Source text:
Re: [PATCH] cpufreq: governor: Fix prev_load initialization in cpufreq_governor_start()

From: Rafael J. Wysocki
Date: Mon Apr 25 2016 - 07:24:28 EST


On Mon, Apr 25, 2016 at 6:14 AM, Viresh Kumar <viresh.kumar@xxxxxxxxxx> wrote:
> On 25-04-16, 03:07, Rafael J. Wysocki wrote:
>> From: Rafael J. Wysocki <rafael.j.wysocki@xxxxxxxxx>
>>
>> The way cpufreq_governor_start() initializes j_cdbs->prev_load is
>> questionable.
>>
>> First off, j_cdbs->prev_cpu_wall used as a denominator in the
>> computation may be zero. The case this happens is when
>> get_cpu_idle_time_us() returns -1 and get_cpu_idle_time_jiffy()
>> used to return that number is called exactly at the jiffies_64
>> wrap time. It is rather hard to trigger that error, but it is not
>> impossible and it will just crash the kernel then.
>>
>> Second, j_cdbs->prev_load is computed as the average load during
>> the entire time since the system started and it may not reflect the
>> load in the previous sampling period (as it is expected to).
>> That doesn't play well with the way dbs_update() uses that value.

Problem description:
List every distinct function name written with trailing parentheses in the cpufreq governor patch email, in order of first appearance.

Dataset content:

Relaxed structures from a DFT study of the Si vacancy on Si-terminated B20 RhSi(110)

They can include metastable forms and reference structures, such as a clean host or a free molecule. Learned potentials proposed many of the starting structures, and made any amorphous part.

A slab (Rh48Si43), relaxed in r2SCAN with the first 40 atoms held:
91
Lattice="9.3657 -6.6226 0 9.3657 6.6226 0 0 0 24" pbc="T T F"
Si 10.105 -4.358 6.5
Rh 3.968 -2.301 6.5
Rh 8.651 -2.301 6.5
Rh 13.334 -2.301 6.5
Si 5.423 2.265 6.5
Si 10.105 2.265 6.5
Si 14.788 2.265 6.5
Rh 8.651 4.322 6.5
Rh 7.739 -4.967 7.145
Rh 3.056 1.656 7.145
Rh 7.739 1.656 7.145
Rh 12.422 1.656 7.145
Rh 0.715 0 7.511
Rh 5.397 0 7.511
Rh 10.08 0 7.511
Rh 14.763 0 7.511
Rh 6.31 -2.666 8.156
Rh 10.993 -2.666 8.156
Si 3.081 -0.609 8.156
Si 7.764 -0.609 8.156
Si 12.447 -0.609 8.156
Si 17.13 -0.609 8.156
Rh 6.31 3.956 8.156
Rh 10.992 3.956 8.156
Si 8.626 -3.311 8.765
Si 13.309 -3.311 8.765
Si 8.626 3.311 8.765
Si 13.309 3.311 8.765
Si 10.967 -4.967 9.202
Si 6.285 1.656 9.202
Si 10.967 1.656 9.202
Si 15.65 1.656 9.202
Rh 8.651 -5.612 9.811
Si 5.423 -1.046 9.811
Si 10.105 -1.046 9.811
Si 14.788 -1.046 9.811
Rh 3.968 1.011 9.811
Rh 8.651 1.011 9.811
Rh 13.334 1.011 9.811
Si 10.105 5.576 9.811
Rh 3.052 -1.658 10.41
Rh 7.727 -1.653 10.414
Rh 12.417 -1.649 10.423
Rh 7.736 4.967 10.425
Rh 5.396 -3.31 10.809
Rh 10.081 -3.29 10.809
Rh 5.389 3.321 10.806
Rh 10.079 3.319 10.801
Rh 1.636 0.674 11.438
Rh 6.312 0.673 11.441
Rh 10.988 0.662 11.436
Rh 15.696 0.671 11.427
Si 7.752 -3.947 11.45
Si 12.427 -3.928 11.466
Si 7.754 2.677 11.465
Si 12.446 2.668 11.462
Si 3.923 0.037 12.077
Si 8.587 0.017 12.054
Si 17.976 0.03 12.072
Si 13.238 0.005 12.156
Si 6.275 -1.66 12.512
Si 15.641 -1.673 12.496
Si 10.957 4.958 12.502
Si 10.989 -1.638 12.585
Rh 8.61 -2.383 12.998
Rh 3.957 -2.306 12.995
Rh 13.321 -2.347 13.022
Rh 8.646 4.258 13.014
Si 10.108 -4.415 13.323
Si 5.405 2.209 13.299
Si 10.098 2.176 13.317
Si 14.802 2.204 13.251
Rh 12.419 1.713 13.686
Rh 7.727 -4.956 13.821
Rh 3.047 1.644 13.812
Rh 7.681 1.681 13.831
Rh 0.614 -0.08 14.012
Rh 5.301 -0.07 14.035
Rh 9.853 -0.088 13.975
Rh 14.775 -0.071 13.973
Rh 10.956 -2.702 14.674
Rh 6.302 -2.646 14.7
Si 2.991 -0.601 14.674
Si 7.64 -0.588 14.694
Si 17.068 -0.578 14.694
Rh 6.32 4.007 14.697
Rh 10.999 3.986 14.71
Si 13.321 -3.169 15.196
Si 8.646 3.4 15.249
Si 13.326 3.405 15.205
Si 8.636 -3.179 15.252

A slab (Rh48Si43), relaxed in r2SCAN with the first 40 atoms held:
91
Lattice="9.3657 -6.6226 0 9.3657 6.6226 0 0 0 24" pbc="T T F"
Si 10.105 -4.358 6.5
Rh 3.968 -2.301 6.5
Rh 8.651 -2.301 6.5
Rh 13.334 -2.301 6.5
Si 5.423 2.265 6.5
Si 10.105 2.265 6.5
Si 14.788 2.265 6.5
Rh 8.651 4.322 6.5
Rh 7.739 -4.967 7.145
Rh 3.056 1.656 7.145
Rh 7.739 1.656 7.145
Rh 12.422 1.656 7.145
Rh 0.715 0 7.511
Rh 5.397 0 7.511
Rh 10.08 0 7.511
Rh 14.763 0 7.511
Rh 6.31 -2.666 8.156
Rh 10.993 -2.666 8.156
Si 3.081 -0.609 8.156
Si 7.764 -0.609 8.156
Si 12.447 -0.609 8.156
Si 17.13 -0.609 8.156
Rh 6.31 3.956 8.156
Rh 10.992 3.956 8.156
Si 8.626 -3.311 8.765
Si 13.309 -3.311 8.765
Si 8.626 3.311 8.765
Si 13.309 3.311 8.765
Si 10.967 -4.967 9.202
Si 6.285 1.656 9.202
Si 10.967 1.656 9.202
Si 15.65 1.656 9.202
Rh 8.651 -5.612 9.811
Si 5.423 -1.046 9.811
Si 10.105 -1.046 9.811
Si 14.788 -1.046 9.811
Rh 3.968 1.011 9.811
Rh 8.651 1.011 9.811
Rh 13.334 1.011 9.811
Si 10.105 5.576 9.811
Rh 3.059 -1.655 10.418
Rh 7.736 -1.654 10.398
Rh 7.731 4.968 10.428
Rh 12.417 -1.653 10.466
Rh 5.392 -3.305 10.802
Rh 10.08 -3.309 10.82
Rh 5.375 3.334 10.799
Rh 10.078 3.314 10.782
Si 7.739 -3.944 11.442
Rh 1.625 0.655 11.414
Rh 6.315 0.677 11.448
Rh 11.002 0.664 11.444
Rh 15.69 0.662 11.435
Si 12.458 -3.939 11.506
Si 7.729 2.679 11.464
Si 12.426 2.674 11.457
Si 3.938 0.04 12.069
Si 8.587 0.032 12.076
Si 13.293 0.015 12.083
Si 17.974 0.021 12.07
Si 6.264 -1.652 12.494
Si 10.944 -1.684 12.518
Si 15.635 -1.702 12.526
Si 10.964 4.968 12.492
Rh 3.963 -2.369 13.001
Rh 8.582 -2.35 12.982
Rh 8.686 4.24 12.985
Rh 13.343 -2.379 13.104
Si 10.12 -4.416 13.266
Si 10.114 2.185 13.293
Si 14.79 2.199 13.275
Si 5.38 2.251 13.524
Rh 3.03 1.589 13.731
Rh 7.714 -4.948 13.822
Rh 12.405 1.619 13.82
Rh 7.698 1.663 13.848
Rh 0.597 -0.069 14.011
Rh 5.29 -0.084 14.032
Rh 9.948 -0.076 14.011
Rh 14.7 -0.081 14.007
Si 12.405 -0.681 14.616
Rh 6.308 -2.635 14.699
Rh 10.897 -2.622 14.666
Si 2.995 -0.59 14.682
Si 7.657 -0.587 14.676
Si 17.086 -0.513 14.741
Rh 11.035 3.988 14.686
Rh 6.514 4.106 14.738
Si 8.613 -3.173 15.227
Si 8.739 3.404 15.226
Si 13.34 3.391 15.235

==

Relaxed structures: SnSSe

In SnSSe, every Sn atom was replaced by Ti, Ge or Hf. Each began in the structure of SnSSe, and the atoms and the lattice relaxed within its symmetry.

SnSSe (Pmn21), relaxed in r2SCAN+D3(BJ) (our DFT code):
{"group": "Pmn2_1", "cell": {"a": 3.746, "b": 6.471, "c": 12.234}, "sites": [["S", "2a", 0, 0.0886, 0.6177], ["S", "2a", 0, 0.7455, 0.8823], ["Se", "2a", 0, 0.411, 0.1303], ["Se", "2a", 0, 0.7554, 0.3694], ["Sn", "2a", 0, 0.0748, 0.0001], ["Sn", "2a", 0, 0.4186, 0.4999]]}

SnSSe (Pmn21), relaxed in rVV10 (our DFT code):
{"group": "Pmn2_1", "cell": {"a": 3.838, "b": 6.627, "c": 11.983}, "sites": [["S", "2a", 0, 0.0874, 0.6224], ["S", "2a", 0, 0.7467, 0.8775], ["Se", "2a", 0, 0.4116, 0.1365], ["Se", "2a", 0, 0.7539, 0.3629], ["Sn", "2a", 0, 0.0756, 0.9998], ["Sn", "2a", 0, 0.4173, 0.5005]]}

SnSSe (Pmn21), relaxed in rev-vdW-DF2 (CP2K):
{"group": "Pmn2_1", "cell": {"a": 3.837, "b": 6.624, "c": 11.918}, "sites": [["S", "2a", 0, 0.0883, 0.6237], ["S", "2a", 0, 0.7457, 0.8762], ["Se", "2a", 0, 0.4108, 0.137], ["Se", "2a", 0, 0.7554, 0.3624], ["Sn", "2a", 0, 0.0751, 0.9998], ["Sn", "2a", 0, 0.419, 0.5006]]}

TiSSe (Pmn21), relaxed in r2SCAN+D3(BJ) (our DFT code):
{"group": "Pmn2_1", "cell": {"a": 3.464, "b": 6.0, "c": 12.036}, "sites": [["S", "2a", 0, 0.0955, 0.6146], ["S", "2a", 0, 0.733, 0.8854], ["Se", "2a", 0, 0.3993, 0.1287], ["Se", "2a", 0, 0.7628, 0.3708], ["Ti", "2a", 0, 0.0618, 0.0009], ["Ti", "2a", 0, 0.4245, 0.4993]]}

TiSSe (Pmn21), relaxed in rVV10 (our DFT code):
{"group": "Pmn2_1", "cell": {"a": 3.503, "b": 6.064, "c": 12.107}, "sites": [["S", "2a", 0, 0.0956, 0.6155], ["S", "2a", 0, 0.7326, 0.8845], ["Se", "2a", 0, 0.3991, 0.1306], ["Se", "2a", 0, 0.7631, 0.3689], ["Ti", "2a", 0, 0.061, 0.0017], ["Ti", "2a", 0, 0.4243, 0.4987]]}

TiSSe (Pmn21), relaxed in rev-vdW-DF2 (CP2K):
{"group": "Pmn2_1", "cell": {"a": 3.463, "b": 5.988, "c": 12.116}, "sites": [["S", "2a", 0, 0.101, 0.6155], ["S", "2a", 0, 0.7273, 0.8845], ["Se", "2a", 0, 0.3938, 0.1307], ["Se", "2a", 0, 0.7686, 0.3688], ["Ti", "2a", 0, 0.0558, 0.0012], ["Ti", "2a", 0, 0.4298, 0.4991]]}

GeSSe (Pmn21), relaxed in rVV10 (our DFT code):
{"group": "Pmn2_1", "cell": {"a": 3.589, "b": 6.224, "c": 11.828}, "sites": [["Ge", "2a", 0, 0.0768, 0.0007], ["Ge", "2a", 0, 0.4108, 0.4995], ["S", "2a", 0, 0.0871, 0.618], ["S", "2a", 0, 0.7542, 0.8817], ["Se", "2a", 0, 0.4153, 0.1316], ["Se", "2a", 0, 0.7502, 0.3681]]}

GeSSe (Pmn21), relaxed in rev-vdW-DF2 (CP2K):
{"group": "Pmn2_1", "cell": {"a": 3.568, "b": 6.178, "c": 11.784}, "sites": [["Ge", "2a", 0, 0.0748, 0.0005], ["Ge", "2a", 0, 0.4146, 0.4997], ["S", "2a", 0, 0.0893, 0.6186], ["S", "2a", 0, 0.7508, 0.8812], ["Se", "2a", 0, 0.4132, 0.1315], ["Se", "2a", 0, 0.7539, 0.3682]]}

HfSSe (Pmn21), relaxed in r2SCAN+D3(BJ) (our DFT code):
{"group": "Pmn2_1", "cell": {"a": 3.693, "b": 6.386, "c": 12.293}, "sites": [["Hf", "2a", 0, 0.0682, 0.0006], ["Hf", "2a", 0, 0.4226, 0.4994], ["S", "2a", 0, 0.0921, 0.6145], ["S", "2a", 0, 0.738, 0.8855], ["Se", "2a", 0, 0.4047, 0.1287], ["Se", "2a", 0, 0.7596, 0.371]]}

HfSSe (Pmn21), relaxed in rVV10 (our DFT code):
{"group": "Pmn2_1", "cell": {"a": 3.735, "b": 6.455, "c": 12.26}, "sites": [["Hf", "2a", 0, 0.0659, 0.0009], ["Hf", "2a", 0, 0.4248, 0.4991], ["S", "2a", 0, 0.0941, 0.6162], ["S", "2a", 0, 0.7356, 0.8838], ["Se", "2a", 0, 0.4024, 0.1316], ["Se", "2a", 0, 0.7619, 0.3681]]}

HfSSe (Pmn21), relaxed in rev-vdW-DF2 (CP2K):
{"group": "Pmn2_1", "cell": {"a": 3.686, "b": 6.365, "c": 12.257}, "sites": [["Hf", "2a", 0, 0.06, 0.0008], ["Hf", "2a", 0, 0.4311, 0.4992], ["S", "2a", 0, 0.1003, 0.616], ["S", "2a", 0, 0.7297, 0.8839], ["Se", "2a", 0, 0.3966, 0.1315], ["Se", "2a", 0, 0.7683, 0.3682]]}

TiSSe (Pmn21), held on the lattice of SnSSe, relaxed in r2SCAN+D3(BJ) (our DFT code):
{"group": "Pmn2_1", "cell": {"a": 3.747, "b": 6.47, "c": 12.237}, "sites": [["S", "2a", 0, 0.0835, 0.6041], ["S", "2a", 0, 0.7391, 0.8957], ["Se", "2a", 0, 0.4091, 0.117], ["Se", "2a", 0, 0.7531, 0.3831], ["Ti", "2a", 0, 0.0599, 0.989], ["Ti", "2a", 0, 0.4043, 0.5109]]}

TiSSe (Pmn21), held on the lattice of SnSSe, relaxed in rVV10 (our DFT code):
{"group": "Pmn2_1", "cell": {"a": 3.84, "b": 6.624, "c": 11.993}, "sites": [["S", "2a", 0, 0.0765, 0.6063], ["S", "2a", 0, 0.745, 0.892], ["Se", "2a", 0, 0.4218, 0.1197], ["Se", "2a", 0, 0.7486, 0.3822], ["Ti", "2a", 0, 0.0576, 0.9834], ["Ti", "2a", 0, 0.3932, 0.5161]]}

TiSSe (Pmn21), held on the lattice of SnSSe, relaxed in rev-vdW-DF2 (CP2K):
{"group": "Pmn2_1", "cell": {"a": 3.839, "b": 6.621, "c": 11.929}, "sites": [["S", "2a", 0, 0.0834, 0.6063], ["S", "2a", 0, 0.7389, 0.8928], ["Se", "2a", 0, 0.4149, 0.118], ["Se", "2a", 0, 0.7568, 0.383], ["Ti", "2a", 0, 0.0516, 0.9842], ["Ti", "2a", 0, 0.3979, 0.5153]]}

Task output:
- cpufreq_governor_start()
- get_cpu_idle_time_us()
- get_cpu_idle_time_jiffy()
- dbs_update()